Background and Motivation
The persistent storage footprint of a Kafka Streams application contains the following aspects:
- The internal topics created on the Kafka cluster side.
- The materialized state stores on the Kafka Streams application instances side.
There have been some questions about reducing these footprints, especially since many of them are not necessary. For example, there are redundant internal topics, as well as unnecessary state stores that takes up space but also affect performance. When people are pushing Streams to production with high traffic, this issue would be more common and severe. Reducing the footprint of Streams have clear benefits of Kafka Streams operations.
- Reduce #.state stores for KTable, hence #. Changelog topics. Today we always “physically” materialize a KTable when user give a queryable name, but we can consider only “logically” materialize a KTable, for example for KTables generated from filter / mapValues / etc.
Post KIP-182 would be a good timing to do this task, as we have layered the appropriate public APIs for this, so the code refactoring for this project would be simpler. It would be a medium investment with high return project.
- Reduce #.repartition topics. The repartition topics for aggregations and joins may be duplicated, i.e. containing exactly the same data as other topics. We can refactor our DSL translation mechanism from operator-by-operator to some global policy with topology optimizations to remove such duplicates. Example JIRA: KAFKA-4601
The investment of this sub-task may be high due to DSL translation refactoring, but this big project can also come with big returns since topology optimization can also benefit KSQL.

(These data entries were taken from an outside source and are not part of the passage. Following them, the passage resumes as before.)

Calculated properties

clean molybdenum (110) versus OH-terminated amorphous SiO2 (4.1 OH/nm²), initial uptake of MoCl5 after the inhibitor tris(dimethylamino)(methyl)silane (100 Pa; a full layer wherever it stays), precursor at 10 Pa / transition-state theory on optB88-vdW//r²SCAN+rVV10 (no better than guessing on published processes) (remark: r2SCAN+rVV10 missed its lab check on sticking probabilities; first steps on ideal surfaces, not a film's selectivity; one patch of a glass that a learned potential made; the limits are for a further step that takes 1 s or no time; the slab has a lower form; this approach missed its lab check on selectivity; uptake on Mo(110) may be too high; uptake on SiO2 is rough) / lower limit of log10 of the uptake rate on Mo(110) over that on SiO2 (400 °C): 0.6 / upper limit of log10 of the uptake rate on Mo(110) over that on SiO2 (400 °C): 2.5
AlN(10-10), with one F on each top Al and one H on each top N, after adsorbing 1.1 HF per nm², removal of one surface atom as NH3(g), 0.93 nm² cell / RPBE//r²SCAN+rVV10 (remark: not checked against measurements; an upper bound) / removal energy (at the easiest site found, with any ligands taken from the surface): 1.72 eV
C2H5* → CH3CH* + H* on the Si-terminated TaSi2(10-12) surface / rev-vdW-DF2 (remark: this method missed its lab check) / activation barrier from the adsorbed reactant: 0.75 eV
formation of the RhCl⁺/F⁻ ion pair in electron collisions with free RhFCl molecules / B2GP-PLYP-D3(BJ)//ωB97X-D3(BJ) (remark: not checked against measurements) / thermochemical threshold energy at 0 K: 9.59 eV
anion dissociation (SF4Cl⁻ → SF4⁻ + Cl, gas phase) / ωB97M-V//ωB97X-D3(BJ) (remark: not checked against measurements) / dissociation energy at 0 K: 3.05 eV
gaseous Ru(MeCp)(dmpd)⁻, doublet, rearranged, anion of: (2,4-dimethylpentadienyl)(methylcyclopentadienyl)ruthenium / ωB97X-D3(BJ) (remark: the ion is at best metastable) / shortest Ru-C distance: 2.048 Å
bare C54-TiSi2(001), reaction HfCp2Cl2 → Hf(C5H5)2Cl* + Cl* (HfCp2Cl2 = dichlorobis(cyclopentadienyl)hafnium), 1.57 nm² cell, gas at 10 Pa / transition-state theory on rev-vdW-DF2//r²SCAN+rVV10 (remark: this method missed its lab check on sticking probabilities; the adsorbed molecule has a nearly broken bond; the slab has a lower form; with estimated vibrations) / log10 of the rate constant of the reaction from the adsorbed state in s⁻¹ (250 °C): 7.3
bulk Cu [Fm-3m], etch reaction Cu(s) + HCl(g) + CNCH3(g) → CuCl(CNCH3)(g) + 0.5 H2(g) / RPBE//r²SCAN+rVV10 (remark: only r2SCAN+rVV10 has a lab check's verdict) / overall reaction energy per atom removed: -0.72 eV
otherwise H-saturated Si(001)(2×1), reaction GeH3* + H* → GeH2* + H2(g) (elimination from an adsorbed fragment; the group's H leaves with the other site's H) at neighbouring atoms of two dimers in one row (Si-GeH3 and Si-H), 2.36 nm² cell / transition-state theory on r²SCAN+rVV10 (remark: not checked against measurements) / log10 of the rate constant of crossing the barrier in s⁻¹ (400 °C): -7.6 / log10 of the rate constant of crossing the barrier in s⁻¹ (600 °C): -2.8 / log10 of the rate constant of crossing the barrier in s⁻¹ (800 °C): 0.1 / log10 of the rate constant of crossing the barrier in s⁻¹ (1000 °C): 2.2
gas-phase reaction Zr(NMe2)3(hmds) → Zr(NMe2)3 + hmds, hmds: bis(trimethylsilyl)amido / PBE0-D3(BJ) / Zr-N distance to the leaving ligand in the reactant: 2.090 Å / total Wiberg-Mayer bond order to the leaving ligand: 0.85 / relaxed force constant of the bond that breaks: 227 N/m / Bader charge on the leaving ligand in the reactant: -0.65 e / electronic dissociation energy to unrelaxed fragments: 500 kJ/mol
the gas-phase dissociative ionization e⁻ + TeCl(NCO) → Te(NCO) + Cl⁺ + 2 e⁻ / r²SCAN-D4//ωB97X-D3(BJ) (remark: not checked against measurements) / thermochemical threshold energy at 0 K: 15.59 eV
neutral F atom interacting with a neutral Au atom in vacuum, lowest electronic state found, relative to the separate atoms / scalar-relativistic CCSD(T) (remark: not checked against measurements) / interaction energy (0.6 Å apart): 586.4 eV / interaction energy (0.7 Å apart): 334.9 eV / interaction energy (0.8 Å apart): 198.9 eV / interaction energy (0.9 Å apart): 120.5 eV / interaction energy (1 Å apart): 72.77 eV / interaction energy (1.1 Å apart): 42.90 eV
the reaction N2H4* → NH2NH* + H* on Ru(10-11) / RPBE//rev-vdW-DF2 (remark: not checked against measurements) / reaction energy (each species adsorbed separately): -0.71 eV
Ge–H bond scission by HF2⁻(aq) in the SiGe model cluster GeH2(SiH3)–H, 3 further explicit waters, etchant at 1 mol/L, direct path with no adduct / ωB97M-V/SMD//B3LYP-D4 (remark: this method missed its lab check) / electronic energy of the reactant complex relative to the separated reactants: -18.2 kJ/mol / electronic energy of the transition state relative to the separated reactants (Ge-F forms, Ge-H breaks and H transfer): 83.3 kJ/mol / electronic energy of the product complex relative to the separated reactants: -18.4 kJ/mol
LiSrGe2 [Pnma], r2SCAN structure, axes b < a < c / r²SCAN+SOC / ballistic conductance per area (across the (111) plane): 0.271 ×10¹⁵ S/m²
gas-phase reaction SiH3(NsBu2) + NH3 → SiH2(NH2)(NsBu2) + H2 / transition-state theory on ωB97M-V//PBE0-D3(BJ) (remark: not checked against measurements; the barrier from the reactants' complex may be much higher) / log10 of the rate per molecule in s⁻¹ under 100 Pa of the co-reactant (200 °C): -15.4 / log10 of the rate per molecule in s⁻¹ under 100 Pa of the co-reactant (300 °C): -12.4 / log10 of the rate per molecule in s⁻¹ under 100 Pa of the co-reactant (400 °C): -10.3
gas-phase dissociative ionization e⁻ + BCl2(dmp) → BCl2 + dmp⁺ (rearranged) + 2 e⁻, dmp: 3-dimethylaminopropyl / B2GP-PLYP-D3(BJ)//ωB97X-D3(BJ) (remark: not checked against measurements) / thermochemical threshold energy at 0 K: 10.25 eV
model structure 3 for the SiO2-on-Si(001) system, O atom (bonded to 3 Si at 1.75 to 1.82 Å; 2.1 Å from the defect's centre; 2.1 Å into the Si from the interface) at a regular Si-Si bond with added H (charge +1; 1.1 Å into the Si from the interface) in a stack / hybrid DFT (HSE06) (remark: one small model of the interface; the named bond stays whole, and another breaks) / intrinsic-atomic-orbital (IAO) charge of O (ground state): -0.80 e
clean TiN(100), reaction RuCp2 → C10H9Ru* + H* (by C-H scission, on the surface's metal atoms; RuCp2 = bis(cyclopentadienyl)ruthenium) at a full inhibitor layer of ethanol (bound by EtOH → C2H5O* + ½ H2; 6.7 per nm²), 1.78 nm² cell, gas at 10 Pa / transition-state theory on rev-vdW-DF2//r²SCAN+rVV10 (remark: not checked against measurements; from a constrained structure, not a true saddle; with estimated vibrations) / Arrhenius activation energy of the reaction from the adsorbed state (250 °C): 3.21 eV / log10 of the rate constant of the reaction from the adsorbed state in s⁻¹ (250 °C): -18.1 / log10 of the reaction probability per collision (250 °C): -31.6
amorphous In-Ga-Zn-O (In:Ga:Zn = 1:1:4), O atom (bonded to 1 Ga and 3 Zn; 2.92 Å from the defect) at an O vacancy holding one H (charge -1; as H on metal; the missing O was bonded to 1 Ga and 2 Zn; nearest metals Zn at 1.6 Å, Zn at 1.7 Å, Zn at 2.1 Å, Zn at 2.2 Å and Zn at 3.3 Å) / DFT (r2SCAN) (remark: such values missed their lab check; a learned potential made the glass; it may ionize in a larger cell; metals trap two of the electrons, and in HSE06 such forms are almost never as stable as charge +1; includes a lasting rearrangement of the glass) / quadrupole coupling C_Q of ¹⁷O: -2.55 MHz / field-gradient asymmetry η: 0.75
OH-terminated amorphous SiO2 (4.1 OH nm⁻²), tricarbonyl(2,3-dimethylbutadiene)ruthenium adsorbed on a full inhibitor layer of butylphosphonic acid (bound by BuPO3H2 + OH* → PC4H10O3* + H2O; 3.4 per nm²), 1.45 nm² cell / r²SCAN+rVV10 (remark: one patch of a glass that a learned potential made; the slab has a lower form) / shortest distance from the molecule's H to an inhibitor's O: 2.50 Å / height of the precursor's Ru above the undisturbed layer's top heavy atom: 0.5 Å / net Bader charge of the adsorbed molecule: 0.00 e
bond scission in a free BH(NH3) molecule to form BH and NH3 / ωB97M-V//ωB97X-D3(BJ) (remark: not checked against measurements; a ground state's spin is unsure) / bond dissociation energy at 0 K: 0.67 eV
amorphous Si3N4, surface groups: 4.3 NH2/nm² + 4.3 NH/nm², reaction [C7H5O2]* + MoCl5 → Cl* + [C7H5O2]MoCl4 at a full inhibitor layer of benzoic acid (bound by PhCOOH + NH2* → C7H5O2* + NH3; 4.3 per nm²), 1.16 nm² cell / optB88-vdW//r²SCAN+rVV10 (remark: not checked against measurements; from a constrained structure, not a true saddle; its edge-sharing tetrahedra may be unusually reactive; one patch of a glass that a learned potential made; the slab has a lower form) / transition-state energy (relative to the separated reactants): 3.46 eV / activation barrier (from the adsorbed state): 4.28 eV
a-In-Ga-O (cation ratio In:Ga = 1:5), O atom (bonded to 1 In and 2 Ga; 3.50 Å from the defect) at interstitial H (charge -1; as H on metal; nearest metals Ga at 1.6 Å, Ga at 2.0 Å, Ga at 2.4 Å, In at 3.1 Å and Ga at 3.2 Å) / LAK on r²SCAN geometries (remark: such values missed their lab check; a learned potential made the glass; usually not the lowest form at this charge) / quadrupole coupling C_Q of ¹⁷O: 5.65 MHz
near-interfacial nitrogen vacancy in the Al2O3/Al0.25Ga0.75N(0001) system, 1.5 Å into the Al0.25Ga0.75N from interface 1, the Ga face, (0001), of Al0.25Ga0.75N against Al2O3, at a site bonded to 1 Al + 3 Ga / hybrid DFT (HSE06) (remark: one site in one model) / net spin moment (charge state -2): 1 μB / shortest distance across the vacancy, Al-Ga (charge state -2): 2.73 Å / largest Hirshfeld spin of one atom, on Ga (charge state -2): 0.22 μB
the gas-phase oxygen transfer Rh(acac) + N2O → RhO(acac) + N2, acac: acetylacetonate / ωB97M-V//ωB97X-D3(BJ) / Eckart tunneling factor at the highest transition state (100 °C): 1 / Eckart tunneling factor at the highest transition state (200 °C): 1 / Eckart tunneling factor at the highest transition state (300 °C): 1 / Eckart tunneling factor at the highest transition state (400 °C): 1
interstitial H near the interface of HfO2/SiO2 on Si(001), 1.0 Å into the Si from interface 1, the upper (001) face of Si against SiO2, bonded to 2 Si at charge +1, bonded to 1 Si at charge -1 / hybrid DFT (HSE06) (remark: one site in one model) / net spin moment (charge state 0): 1 μB / length of the H atom's shortest bond, to Si (charge state 0): 1.554 Å / intrinsic atomic orbital (IAO) charge of the H atom (charge state 0): -0.18 e / largest Hirshfeld spin of one atom, on Si (charge state 0): 0.27 μB
melt-quenched amorphous InGaZnO4 (quench rate 3 K/ps), Zn atom (bonded to 4 O; to 5 O without the defect; 2.18 Å from the defect) at an O vacancy (charge +2; the missing O was bonded to 1 In, 1 Ga and 2 Zn; nearest metals Zn at 2.1 Å, Zn at 2.2 Å, Ga at 2.2 Å, In at 2.3 Å and Ga at 2.9 Å) / DFT (r2SCAN) (remark: such values missed their lab check; a learned potential made the glass) / quadrupole coupling C_Q of ⁶⁷Zn: -21.3 MHz / field-gradient asymmetry η: 0.63
InF3(01-12), reaction In* + 3 F* + Hacac(g) → In vacancy + InF2(acac)(g) + HF(g) at a top In atom (originally bonded to 6 F), 1.17 nm² cell / ωB97M-V//r²SCAN+rVV10 (remark: r2SCAN+rVV10 missed its lab check on which materials etch) / overall reaction energy per atom removed: 3.89 eV
a shorted capacitor of polar (Pca21) Hf0.5Zr0.5O2 (111) between Ru(0001) electrodes, 4 cation planes thick, ordered alloy, hcp Ru strained to fit the film, abrupt single-domain model, polarization counted from cubic fluorite, at the interface that the polarization points toward / r²SCAN+rVV10 (remark: not checked against measurements) / distance from the film's outermost cations to the electrode's first plane: 2.80 Å / buckling of the electrode's first plane: 0.16 Å / Bader charge of the nearer half of the electrode: -0.80 e/nm² / mean Bader charge of the film's outermost O: -1.27 e / greatest height of the film's O beyond its outermost cations: 0.79 Å
vapor-phase elimination of atomic F from SnH2F2 to give SnH2F / PBE0-D3(BJ)//ωB97X-D3(BJ) (remark: not checked against measurements) / bond dissociation energy at 0 K: 4.89 eV
gaseous InMe2(NHtBu) / PBE0-D3(BJ) / In-C distance (centre to ligand): 2.154 Å / In-N distance (centre to ligand): 2.030 Å / intrinsic atomic orbital charge on the central In: 0.97 e / Bader charge on the central In: 1.33 e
Compound, Case, Theory, Remark, Result
"methyl-terminated amorphous SiO2 with residual OH (2.8 Si-CH3 and 1.4 OH per nm²), a model of SiOCH", "reaction benzotriazole → C6H4N3* + H* (by N-H scission, opening one of the surface's Si-O bonds), supercell area of 1.45 nm²", ωB97M-V//r2SCAN+rVV10, r2SCAN+rVV10 missed its lab check on barriers; one patch of a glass that a learned potential made; the slab may have a lower form, activation barrier relative to the adsorbed state 1.97 eV; ETS relative to the separated reactants 1.03 eV
H-Si(110) surface with each top Si atom singly terminated, "etch step (*Si)(*SiH)2SiCl + HCl(g) → (*SiH)2SiCl2 + *SiH (HCl breaking the Si-Si back bond), in-plane cell area of 1.25 nm²", HSE06-D3(BJ)//r2SCAN+rVV10 with a CCSD(T) cluster correction, r2SCAN+rVV10 missed its lab check on barriers, Ea (from the adsorbed state) 2.52 eV; TS energy relative to isolated reactants 2.35 eV; reverse barrier 2.73 eV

Task: estimate the PBE result for rhombohedral ZnIrAs2 [R3m, No. 160].
Answer: N(E) within ~0.2 eV of EF 0.427 states/eV per atom and average Fermi velocity 5.621 10⁵ m/s

Task: estimate the PBEsol result for TaCuBr2F [P2/m] (on the lattice of VCuBr2F) (remark: doubtful: a missing or small moment may come from starting with too little spin, or none).
Answer: N(E) within ~0.2 eV of EF 0.885 states/eV per atom

Q: What does LDA give for tetragonal NaSr2CBr [P4mm, No. 99] (uniaxial strain ∥ [100]: +1.5%)?
A: The N(E) within ~0.2 eV of EF is 0.339 states/eV per atom.

Task: estimate the LDA result for Li2AsCl [P-6m2] (at 4 GPa) (remark: doubtful).
Answer: N(E) within ~0.2 eV of EF 0.091 states/eV per atom

Q: What does PBE give for trigonal RuCo2Si6 [P-3m1, No. 164] (uniaxial strain ∥ [0001]: +1.5%)?
A: The N(E) within ~0.2 eV of EF is 0.347 states/eV per atom.

Q: What does PBEsol give for orthorhombic Nb2VRu3Si3 [Amm2, No. 38]?
A: The N(E) within ~0.2 eV of EF is 0.819 states/eV per atom.

Q: What does PBEsol give for cubic Pt3Au [Pm-3m, No. 221]?
A: The N(E) within ~0.2 eV of EF is 1.043 states/eV per atom and the average Fermi velocity is 4.055 10⁵ m/s.

Task: estimate the r2SCAN result for MnFePt2 [I-4m2] (remark: not the ground state).
Answer: N(E) within ~0.2 eV of EF 0.438 states/eV per atom, average Fermi velocity 4.847 10⁵ m/s, spin polarization ratio near the Fermi energy -30.04 % and maximum spin magnetic moment on a single atom 3.948 Bohr magnetons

Simulation summary

| Compound | Space group | Case | Functional | Theoretical band gap [eV] |
|---|---|---|---|---|
| ordered Sc0.25Ga0.5Al0.25N | P-42m | -2.4% biaxial strain in (100), no Poisson relaxation | HSE06 | 4.12 |
| CoNi3S4 | P-43m | - | BEEF-vdW | 0.00 |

Simulation summary

Crystal  Space group  Functional  Result
Pu2ClF6  Immm  r2SCAN+U  Im ε_inter at ħω = 3 eV 0.25; Im ε_inter at ħω = 5 eV 0.59
Sc₆Zn₂In  Immm, no. 71  DFT-r2SCAN  Im ε_inter at ħω = 3 eV 9.1; Im ε_inter at ħω = 5 eV 6.7
BaNi₂AsP  I4mm, no. 107  DFT-r2SCAN  Im ε_inter at ħω = 3 eV 5.1; Im ε_inter at ħω = 5 eV 7.6
La₇Ga₃N₂  Cmmm, no. 65  DFT-r2SCAN  Im ε_inter at ħω = 0.5 eV 45; Im ε_inter at ħω = 0.75 eV 36; Im ε_inter at ħω = 1 eV 31; Im ε_inter at ħω = 1.25 eV 36; Im ε_inter at ħω = 1.5 eV 29; Im ε_inter at ħω = 2 eV 19
Ba₂Ru₄Ge₃As  Amm2, no. 38  DFT-r2SCAN  Im ε_inter at ħω = 0.5 eV 21; Im ε_inter at ħω = 0.75 eV 17; Im ε_inter at ħω = 1 eV 14; Im ε_inter at ħω = 1.25 eV 15; Im ε_inter at ħω = 1.5 eV 16; Im ε_inter at ħω = 2 eV 12
La₄ScZn  P4/mmm, no. 123  DFT-r2SCAN  Im ε_inter at ħω = 3 eV 9.2; Im ε_inter at ħω = 5 eV 4.0
Sc₃OsO  Cmcm, no. 63  DFT-r2SCAN  Im ε_inter at ħω = 0.5 eV 32; Im ε_inter at ħω = 0.75 eV 29; Im ε_inter at ħω = 1 eV 21; Im ε_inter at ħω = 1.25 eV 17; Im ε_inter at ħω = 1.5 eV 16; Im ε_inter at ħω = 2 eV 16
AmZnSbO  P4/nmm, no. 129  DFT-r2SCAN  Im ε_inter at ħω = 0.5 eV 38; Im ε_inter at ħω = 0.75 eV 15; Im ε_inter at ħω = 1 eV 6.7; Im ε_inter at ħω = 1.25 eV 3.6; Im ε_inter at ħω = 1.5 eV 3.2; Im ε_inter at ħω = 2 eV 4.6
Mg₃ZrCd₄  P4/mmm, no. 123  DFT-r2SCAN  Im ε_inter at ħω = 0.5 eV 29; Im ε_inter at ħω = 0.75 eV 29; Im ε_inter at ħω = 1 eV 34; Im ε_inter at ħω = 1.25 eV 42; Im ε_inter at ħω = 1.5 eV 35; Im ε_inter at ħω = 2 eV 23
Y₃AlN₂  P6₃/mmc, no. 194  DFT-r2SCAN  Im ε_inter at ħω = 3 eV 6.2; Im ε_inter at ħω = 5 eV 5.7
Cr6GaSi  Pm-3  DFT-r2SCAN  Im ε_inter at ħω = 3 eV 23; Im ε_inter at ħω = 5 eV 11
NaI₂  C2/c, no. 15  r2SCAN+rVV10  Im ε_inter at ħω = 0.5 eV 0.06; Im ε_inter at ħω = 0.75 eV 0.02; Im ε_inter at ħω = 1 eV 0.01; Im ε_inter at ħω = 1.25 eV 0.01; Im ε_inter at ħω = 1.5 eV 0.05; Im ε_inter at ħω = 2 eV 0.16
LaRh₆GeSb₃  P6̄m2, no. 187  DFT-r2SCAN  Im ε_inter at ħω = 0.5 eV 29; Im ε_inter at ħω = 0.75 eV 24; Im ε_inter at ħω = 1 eV 20; Im ε_inter at ħω = 1.25 eV 21; Im ε_inter at ħω = 1.5 eV 23; Im ε_inter at ħω = 2 eV 23
Mg₄RhIrIn₂  P6̄m2, no. 187  DFT-r2SCAN  Im ε_inter at ħω = 3 eV 8.1; Im ε_inter at ħω = 5 eV 5.5
Mg₂NbIr₅B₂  P4/mbm, no. 127  DFT-r2SCAN  Im ε_inter at ħω = 3 eV 19; Im ε_inter at ħω = 5 eV 12
Sr2Ag5Ga5  Pmmm  DFT-r2SCAN  Im ε_inter at ħω = 3 eV 8.7; Im ε_inter at ħω = 5 eV 4.7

Simulation summary

Calculations on the (110) face of orthorhombic LaSn (space group Cmcm) (terminated by La over Sn) with DFT-r2SCAN yield a shift of the outer La atoms toward the vacuum, relative to the slab midplane of -0.30 angstrom. Calculations on the (111) face of gold (terminated by Au over Au) with DFT-r2SCAN yield a shift of the outer Au atoms toward the vacuum, relative to the slab midplane of 0.04 angstrom. Calculations on the (111) face of monoclinic SrSe2F10 (space group C2/c) (terminated by F over half a layer of F, F (out of SeF2), half a layer of F, half a layer of F, SeF (out of SeF2), half a layer of F, Se and Sr) with r2SCAN+rVV10 yield a shift of the outer F atoms toward the vacuum, relative to the slab midplane of -1.13 angstrom. Calculations on the (10-11) face of rhombohedral Hf4TaC5 (space group R-3m) (terminated by half a layer of C over Hf, C, Hf, C and Ta) with DFT-r2SCAN yield a shift of the outer C atoms toward the vacuum, relative to the slab midplane of -0.14 angstrom. With r2SCAN+U, we obtain for the (111) face of cubic ScCrF6 (space group Fm-3m) (terminated by half a layer of Cr over 3 F) a shift of the outer Cr atoms toward the vacuum, relative to the slab midplane of -2.31 angstrom. Calculations on the (10-10) surface of silver subfluoride (Ag2F) (space group P-3m1) (ending in Ag over F) with DFT-r2SCAN yield a shift of the outer Ag atoms toward the vacuum, relative to the slab midplane of -0.43 angstrom. With DFT-r2SCAN, we obtain for the (10-1) face of monoclinic Ca2Mg2As3 (space group C2/m) (terminated by Mg over CaAs2) a shift of the outer Mg atoms toward the vacuum, relative to the slab midplane of -0.29 angstrom. Calculations on the (112) surface of Co2ZnGa (space group I4/mmm) (ending in Co2ZnGa over Co2ZnGa) with DFT-r2SCAN yield a shift of the outer Zn atoms toward the vacuum, relative to the slab midplane of 0.18 angstrom, a shift of the outer Ga atoms toward the vacuum, relative to the slab midplane of 0.17 angstrom and a shift of the outer Co atoms toward the vacuum, relative to the slab midplane of -0.07 angstrom.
We ran SCAN0 on monoclinic CaAuO2 [C2/m, monoclinic] and found that its computed energy band gap is 3.2 eV.

When rhombohedral Pb4CdSTe4 [R-3m, rhombohedral] (+3% uniaxial deformation along [1-100], cell otherwise fixed) is calculated with r2SCAN0+SOC, the computed energy band gap is 1.1 eV.

When trigonal YCuSe2 [P3m1, trigonal] is calculated with HSE06, the length of lattice vector a is 4.093 Å, the c-axis length is 6.459 Å, the mass per unit volume is 5.499 g/cm³ and the average nearest-neighbor distance ⟨d_NN⟩ is 2.542 Å. When YCuSe2 (trigonal, P-3) is measured, the density is 5.57 g/cm³ (X-ray).

We ran PET-OMat-S (machine-learned potential) on rutile tin dioxide [P4_2/mnm, tetragonal] ((110) biaxial strain, ε = +3.6%) and found that its lattice thermal conductivity at room temperature, averaged over x, y and z is 19.09 W/mK, its basal-plane (⊥ c) lattice thermal conductivity at room temperature is 16.75 W/mK, its κ_ph ∥ c at room temperature is 23.79 W/mK and its κ_l,avg (300 K, no isotope scattering) is 19.68 W/mK. As measured, unstrained SnO2 (P42/mnm) has a thermal conductivity of 0.311 W/(cm K) (ceramic, 315 K, 98 wt% SnO2, bulk density 6.5 g/cm3). As measured, unstrained SnO2 (rutile, P42/mnm) has a thermal conductivity of 55 W/(m K) (in the basal plane). As measured, unstrained SnO2 (tetragonal, P42/mnm) has a thermal conductivity of 51.4 W/(m K) (single crystal, along c, 298 K, laser flash).

We ran LDA on RbAgF2 [R-3m] and found that its lowest optical phonon frequency at Γ (imaginary shown as negative) is 82.28 cm-1.

When orthorhombic Mg4SeTe3 [Cmmm, orthorhombic] is calculated with r²SCAN, the formation enthalpy is -1.1 eV/atom.

When Cs4Ca2MgZnAs4 [I-42m] is calculated with PBEsol, the formation enthalpy is -0.7 eV/atom.

When rhombohedral Pb5S2Se3 [R-3m, rhombohedral] is calculated with PET-OMAD-S (machine-learned potential), the formation enthalpy is -0.5 eV/atom.

We ran r²SCAN on orthorhombic Li2LaPd2 [Fmmm, orthorhombic] and found that its volume per atom is 20 Å³/atom.

When monoclinic Cu2In2SeSTe2 [C2, monoclinic] is calculated with r²SCAN, the computed energy band gap is 0.2 eV.

We ran r²SCAN on Li2PbGeS4 [I-42m] and found that its lowest optical phonon frequency at Γ (imaginary shown as negative) is 12.69 cm-1.

When Al2BAs3 [P3m1] (+3% biaxial strain in the (0001) plane, other dimensions held) is calculated with PBEsol, the strain energy is 19.45 meV atom⁻¹ and the avg. in-plane stress (+ = tension) is 4.966 GPa.

We ran MACE-MPA-0 (machine-learned potential) on CaGa2TiO6 [R3] and found that its elastic modulus C44 is 47.80 GPa, its ν_H is 0.343, its polycrystalline longitudinal sound velocity is 6.832 km s⁻¹, its transverse sound velocity v_t of the polycrystalline aggregate is 3.337 km s⁻¹ and its θ_D from elastic constants is 500.8 K.

When MgHg3SeSTe2 [Pm] is calculated with PBEsol, the lowest optical phonon frequency at Γ (imaginary shown as negative) is 13.83 cm-1.

When tetragonal La3FeGe [P4mm, tetragonal] is calculated with N12, the volume per atom is 26 Å³/atom.

When rhombohedral Cd6SeTe5 [R3, rhombohedral] is calculated with r2SCAN+D3(BJ) (remark: doubtful), the ⟨ε_∞⟩ is 7.219 and the long-wavelength refractive index n_∞ averaged over polarisation directions is 2.687.

We ran PBEsol on Zr2Ti [I4/mmm] and found that its electronic DOS in a window of about ±0.4 eV centered on the Fermi energy is 1.660 states/eV per atom, its polarization-averaged intraband plasma energy is 5.163 eV, its unscreened plasma energy in the basal plane is 4.983 eV, its c-axis unscreened plasma energy is 5.505 eV, its orientationally averaged ρλ figure of merit is 7.176 10⁻¹⁶ Ω m² and its ab-plane ρ × λ is 7.586 10⁻¹⁶ Ω m².

When monoclinic In2Al4AsP3Sb2 [C2, monoclinic] is calculated with HSE06, the computed energy band gap is 1.2 eV.

We ran PBEsol on YSc2AlN4 [Pm] and found that its directional harmonic mean hole mass ⟨1/m_h*⟩⁻¹ is 0.523 m_0, its isotropic shear modulus μ (Hill approximation) is 47.57 GPa, its polycrystalline Young's modulus (Hill) is 128.9 GPa, its ν_H is 0.355 and its polycrystalline longitudinal sound velocity is 7.218 km s⁻¹.

When hexagonal LaIrCu [P-6m2, hexagonal] is calculated with GAM (remark: doubtful: it relaxed to a cell whose proportions differ from the given one's by over 8%), the lowest optical phonon frequency at Γ (imaginary shown as negative) is 88.00 cm-1.

When cubic MgSnF6 (magnesium hexafluorostannate) [Fm-3m, cubic] (under an applied pressure of 4 GPa) is calculated with optB88-vdW, the volume per atom is 15 Å³/atom.

When Li5PSe [P4/mmm] is calculated with r²SCAN (remark: doubtful), the directional harmonic mean hole mass ⟨1/m_h*⟩⁻¹ is 0.476 m_0.

When monoclinic RbNaMgO2 [C2/c, monoclinic] ((001) biaxial strain, ε = +1.5%) is calculated with TM, the strain energy is 1.940 meV atom⁻¹ and the avg. in-plane stress (+ = tension) is 1.312 GPa.

When tetragonal SnSi5 [I-4m2, tetragonal] is calculated with GW (G0W0@HSE06), the computed energy band gap is 1.0 eV.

- Reduce #.changelog topics. The source topics of the KTable can be also used as its changelog topics, so we do not need to have a duplicate changelog topic. Today we already do that for external source topics, but not for internal repartition topics.
The investment of this task is low, but its impact may also be low since this scenario would be less common.
- Reduce #.state stores for KStream, hence #. Changelog topics. Today the only place that we would require a state store for KStream is stream-stream joins, however it is sub-optimal to use a windowed-kv-store for such scenarios. What’s more is that if the joining KStreams are directly from some Kafka topics, then the changelog topic for these state stores would just be the duplicate of theses source topics of the Stream, since the store is append-only; even if there is no direct Kafka topics for the joining KStreams, we can still consider using the “indirect” source topic and apply the operators on-the-fly when resuming the joins.
If we remove the changelog topics completely for state stores of stream-stream joins, we need to consider how to restore the state from other topics (could be the source topic / repartition topic, etc); furthermore we can replace the current implementation of stream-stream joins. For example: - KAFKA-6286Getting issue details... STATUS
This would be a medium to high investment, and the return is unknown since we are not sure how common is stream-stream join in practice.
I'd like to proposal a very high-level solution for this general improvement. The key is to avoid "one-patch-per-optimization" approach, which would make the parsing logic very complicated over time. And I feel it is important to discuss and communicate this principle sooner than later in our team as well as to the community as we have observed people starting to pick some of them up.
Here is the high-level proposal:
- Internal Streams Builder would keep an internal object that keep track of the currently built-in-progress topology. This is to allow them to go beyond the independent "one-operator-at-time" building process.
- When parsing a new operator, comparing its specifications (the involved processor, the required queryable state, whether it is logging enabled, etc) with the current built-in-progress topology, and decide to add new processor / modify existing processor, with building decisions like adding new / re-using state stores (in the KTableXXProcessorSupplier), adding new / reusing internal topics, etc.
- Admittedly such decisions may not be optimally made statically without taking workloads etc, but for the first version I think it is acceptable with hard-written rules; but we'd better capture this rule-based framework in a single class / a few classes that can be independently interfaced with its calling classes and be extended to more complicated optimization methods in the future.